States and Guernsey Telecoms Limited, the  

  

open market value of the said property or  

  

interest shall be determined for the purposes  

  

of paragraph (b) by a single arbitrator; 

  

  

  

(d)       the provisions of the Arbitration (Guernsey) 

  

Law, 1982 shall apply to any arbitration under 

  

paragraph (c); and for the purposes of that Law 

  

an arbitration agreement shall be deemed to 

  

exist between the States and Guernsey  

  

Telecoms Limited; 

  

  

  

(e)       the condition referred to in paragraph (a) may 

  

be registered by the States against the real  

  

property referred to in that paragraph in the  

  

Livre des Hypothèques, Actes de Cour et  

  

Obligations held at the Greffe; and 

  

  

  

(f)       whether or not the said condition is so 

  

registered, any sale, disposal, assignment,  

  

charging, encumbering (by lease, sublease or  

  

otherwise) or other alienation of any real  

  

property or leasehold interest in contravention  

  

of the condition shall be void; 

  

  

  

(g)       if it appears to the Committee expedient to do 

  

so for the purpose of removing any difficulties  

  

or uncertainties arising from the operation of  

  

Part IV of this Ordinance or of this Schedule,  

  

it may by order direct that any property or  

  

liability specified in the order shall, with effect 

  

from such date as may be specified in the order 

  

(not being earlier than the date of the  

  

commencement      of this Ordinance in respect of 

  

Guernsey Telecoms Limited), be deemed to 

  

Have been or not to have been transferred to  

  

and vested in Guernsey Telecoms Limited by 

  

Part IV of this Ordinance and by this Schedule; 

  

and any property or liability so specified shall 

  

accordingly be the property or liability of  

  

Guernsey Telecoms Limited or, as the case  

  

may be, of the States[j]

  

  

  

Provided always that an order under this 

  

paragraph may not relate to a contract of 

  

employment described in section 2(1) of the 

  

Transfer of States Undertakings (Protection of 

  

Employment) (Guernsey) Law, 2001 (as that  

  

Law applies in relation to the States        

  

Telecommunications Board); 

  

  

  

(h)       at any time before the expiration of 12 months 

  

from the date of commencement of this  

  

Ordinance in respect of Guernsey Telecoms 

  

Limited, the States (acting by and through the  

  

Committee) and Guernsey Telecoms Limited  

  

may, subject to the provisions of any order  

  

under paragraph (g), agree in writing that, with  

  

effect from such date as may be specified in the  

  

agreement (not being earlier than the said date  

  

of commencement), any property or liability  

  

specified in the agreement shall be deemed to  

  

have been or not to have been transferred to  

  

and vested in Guernsey Telecoms Limited by        

  

Part IV of this Ordinance and by this Schedule;  

  

and any property or liability so specified shall  

  

accordingly be the property or liability of  

  

Guernsey Telecoms Limited or, as the case  

  

may be, of the States: 

  

  

  

Provided always that an agreement under this 

  

paragraph may not relate to a contract of 

  

employment referred to in the proviso to  

  

paragraph (g). 

  

  

 


[a]

Order in Council No. ** of 2001.

[b]

Ordres en Conseil Vol.
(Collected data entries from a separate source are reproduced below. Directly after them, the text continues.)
When the (110) facet of Al2GeSe in #122 is calculated with r²SCAN+rVV10, the ionization potential is 5.20 eV.
We ran DD-RSH-CAM with spin-orbit coupling on chalcopyrite ZnSnP2 in I-42d and found that its calculated energy by which the lowest direct gap exceeds the band gap with the DD-RSH-CAM functional is 0.00 eV.
When PbSn2WSe5 in #7 is calculated with HSE06+D3, the formation enthalpy is -0.53 eV atom⁻¹.
When GdLuGaAlO6 in I41/a is calculated with HSE, the calculated E_g^dir is 5.62 eV, the theoretical density is 7.32 g/cm³ and the E_hull (compound itself excluded from the hull) is 9 meV atom⁻¹.
When BaLa2Cu2O7 in #139 is calculated with r²SCAN (remark: the crystal is unstable), the energy cost of O2 loss is 1.39 eV per molecule.
When RbV18S4 in #123 is calculated with r²SCAN (remark: the magnetic order is undecided), the largest site-resolved magnetic moment is 0.82 μB, the μ_0M is 0.02 T and the magnitude of the spin polarisation of the Fermi-level density of states is 16 %.
We ran r²SCAN on SnIrBr5 in P21/c (no spin) and found that its volume is 34.7 Å3/atom.
We ran r²SCAN on Y2Zn3N4 in #11 and found that its shear modulus of elasticity is 75 GPa and its Young's modulus E is 192 GPa.
We ran r²SCAN on LaMg2TaO6 in #86 and found that its high-frequency relative permittivity is 4.10, its lowest Γ-point optical vibrational wavenumber is 57 cm^-1 and its max. Gamma-point phonon frequency (incl. LO/TO splitting) is 761 cm^-1.
When SrPbBi2 in P4/mmm is calculated with r²SCAN+rVV10, the theoretical density is 9.37 g/cm³, the E_hull (compound itself excluded from the hull) is 38 meV atom⁻¹, the crystal binding energy relative to isolated atoms is 3.04 eV atom⁻¹ and the DOS(E_F) is 0.58 per eV per atom.
When K2SrTh4Mg6P6N4S in #139 is calculated with r²SCAN+rVV10, the shear modulus of elasticity is 33 GPa and the Young's modulus E is 83 GPa.
When LuSc3Al8 in #160 is calculated with r²SCAN, the spin polarization of the current (negative for minority spin) is 0.00 %, the minimum plasma frequency over all directions is 3.93 eV, the intraband plasma frequency maximised over crystal directions is 4.04 eV, the ρλ product is 14.7 10⁻¹⁶ Ω m², the resistivity × electron MFP, best axis is 14.4 10⁻¹⁶ Ω m² and the resistivity scaling figure of merit ρ_0 × λ (worst axis) is 15.3 10⁻¹⁶ Ω m².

XIII, p. 288; No. V of 1993; No. X of 1998.

[c]

Order in Council No. XXXIII of 1994.

[d]

Ordres en Conseil Vol. XXIX, p. 426.

[e]

Order in Council No. XXXIII of 1994.

[f]

Order in Council No. ** of 2001.

[g]

      Ordres en Conseil Vol. XXXII, p. 33.

[h]

Ordres en Conseil Vol. XIII, p. 355.

[i]

See the States Trading Companies (Bailiwick of Guernsey) (Exemption of Property) Order, 2001.

[j]

See the States Trading Companies (Bailiwick of Guernsey) (Exemption of Property) Order, 2001.